* _Your objective_
From the line containing "MACE-MPA-0+D3(BJ) (machine-learned potential)" down to the line containing "## LaBi2AlO6 in R3" in the records below, reproduce every line exactly, ends included, and omit all others.

* _Source data_
▼

## FeMoGe in P-62m, #189
PET-OMat-S (machine-learned potential) results
remark: not the ground state
energy of formation: -0.05 eV/atom

## CaSO4 in F-43m, #216
MACE-MPA-0+D3(BJ) (machine-learned potential) results
remark: without LO-TO splitting
top optical phonon: 1062 cm-1
experiment: CaSO4 (Cmcm): highest zone-centre phonon = 1160 cm⁻¹ (Raman)

## VCl2 in C2/m, #12, (001)-plane biaxial strain: +2.25%, cell clamped out of plane
optB88-vdW results
net moment: 0.00 μB/atom

## LaBi2AlO6 in R3
MACE-MPA-0 (machine-learned potential) results
volume: 14.8 Å³/atom

## Ge5Si7 in Cm, #8
DFT-PBE results
energy of formation: 0.02 eV/atom

## L21 Co2ZnGe, cell parameters taken from FeCo2Ge
DFT-PBE results
density of states within about 0.2 eV of the Fermi level: 0.654 states/eV per atom
mean Fermi velocity: 2.585 10⁵ m/s
largest spin moment on one atom: 0.035 μB

## anti-CdI2-type Ti2O in P-3m1, +0.5% biaxial strain in the (0001) plane
DFT-PBEsol results
density of states within about 0.2 eV of the Fermi level: 0.363 states/eV per atom
energy relative to the unstrained cell: 0.619 meV/atom
mean in-plane stress, positive in tension: 1.790 GPa

## CdHgSr4Ge2 in R-3m, #166, -1% (11-20) biaxial strain
DFT-PBEsol results
volume: 28.4 Å³/atom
Simulation summary

1. CoAl3 intermetallic in P4/mmm, no. 123: GGA-PBEsol DOS within ~0.2 eV of E_F 0.442 states/eV per atom
2. face-centered cubic Zr, (111) surface, slab thickness = 7.7 Å: r²SCAN DOS within ~0.2 eV of E_F 1.686 states/eV per atom
3. lithium silver palladium hydride (LiAg3Pd2H4) in Amm2, no. 38: GGA-PBEsol DOS within ~0.2 eV of E_F 0.148 states/eV per atom
4. calcium beryllium germanide (CaBe2Ge2) in P4/nmm, no. 129, (100) surface, slab thickness = 12.1 Å: GGA-PBE DOS within ~0.2 eV of E_F 0.217 states/eV per atom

▲

* _Answer section_
MACE-MPA-0+D3(BJ) (machine-learned potential) results
remark: without LO-TO splitting
top optical phonon: 1062 cm-1
experiment: CaSO4 (Cmcm): highest zone-centre phonon = 1160 cm⁻¹ (Raman)

## VCl2 in C2/m, #12, (001)-plane biaxial strain: +2.25%, cell clamped out of plane
optB88-vdW results
net moment: 0.00 μB/atom

## LaBi2AlO6 in R3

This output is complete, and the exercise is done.